Exactly a month ago, out of nowhere, we had a small argument and he said, “well maybe I should move out and get my own place.” His friend came over after, and even though we’d made up, he kept saying that maybe he should get his own place and that we needed space from each other. This really hit me hard and I ended balling because it came out of absolutely nowhere. We started arguing a lot after that, I almost felt like he was intentionally starting arguments and threatening to leave and move out to make me feel insecure in our relationship.

 

Things really blew up one night and I finally told him thatif he wanted to leave, then he should get out. I told him I was done with him threatening to leave me. We made up after but tensions still felt really high. I went out with my girlfriend to a pub on Wednesday because I needed someone to vent to. He was really pissed off since we agreed to only go to bars together (which I didn’t mind since I loved going out with him and we share a lot of friends). I ended up staying at her house since I didn’t want to drink and drive and he basically lost it. I told him that since he was doing whatever he wanted by moving out, I was going to do what I wanted too.

 

Well, he ended up moving out the next DAY! I could have stopped him, but I figured, what’s the point if he’s just saving enough money to move out, anyways? We agreed we were still in a relationship, however. Everything seemed okay and normal the next day but then on Friday, I went out and he partied at his friend’s house and we didn’t talk all night. I called him the next day, no answer. I sent him a bunch of texts accusing him of sleeping with someone else (since he did the last time we broke up, like a week after) and he didn’t call or text me back until 5 but told me he loved me and that nothing happened. I asked him if we were doing something and he said he was too hung-over. I asked him to do something Sunday and he told me he was going snowboarding.

 

After that, I sent him a text saying there’s no point in being in a relationship if he would rather spend all his time with his friends. He said I was crazy. I didn’t text him anything after that or try to call (Saturday night) and he claimed Sunday morning that he had only just received my last text and that he wasn’t getting service in the room he was staying in. I didn’t bother responding.

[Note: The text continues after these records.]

Properties predicted by machine learning (not first-principles results).

Zr3Ge17Te5 in Amm2, orthorhombic was studied in ML-GGA-PBEsol, where its predicted band gap equals 0.00 eV.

Machine-learning estimates for materials that may not exist (not first-principles results):

Calculations on amorphous Zr31Al27Hf24La18 oxide with ML-r2SCAN+rVV10 (remark: a learned potential made the glass) yield a ΔE_f of -3.61 eV atom⁻¹.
Output of a DFT surrogate for real and hypothetical materials.

compound  symmetry  case  theory  κ_L (avg., isotopically pure, 300 K, r2SCAN-BTE) [W m-1 K-1]
rhombohedral ZnCN2  R-3m  temperature: 300  ML-r²SCAN  4.9
triclinic Pb4Ge2VSbO13  P-1  temperature: 300  ML-r²SCAN  0.88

That’s the last time we’ve talked since Sunday morning, with no contact from me since Saturday night, until he just texted me, “What are you doing?"

 

So, what the hell?! Apparently we’re not broken up but we just don’t talk? Should I even respond to him or should I make him sweat it out a little? I’m basically in shock that we can go from a great relationship, buying me a promise ring, have a plan in place for buying our own house, to absolute crap in a month, and I don’t understand what he’s trying to do here. He’s a very cut and dry person, so if he wants out, why not just break up with me and be done with it? Why is he playing this game?

 

He always thought that because I took him back last time webroke up when he slept with someone else and because it devastated me so much, that I would come crawling back to him like last time - which I refuse to do. I am in a lot better place emotionally right now then I was then but I just don’t understand what’s going on here. Why not just break up with me?! Should I be making contact and responding to him or is that just giving in to him thinking I’ll come crawling back (even though we’re not broken up!)? How do you think he’s feeling right now??

 

Advice PLEASE!! And thanks all!

Edited by NoClue2
Posted

if he has been violating the relationship by sleeping with others in the past, can't be steady here, and won't work to fix things then it seems pretty straight forward.

 

the "reasons" you ask about would just be words, words don't matter. you've already heard words, how did they end up working out for you in the past with him - honest and congruent? or misleading and evasive? actions count here, his actions say he doesn't want to be with you right now.

  • Author
Posted

He slept with someone when we were broken up though, with no intention of getting back together with me. He's never cheated on me while in a relationship so I don't think I can fault him for that. I wasn't an angel when we broke up either.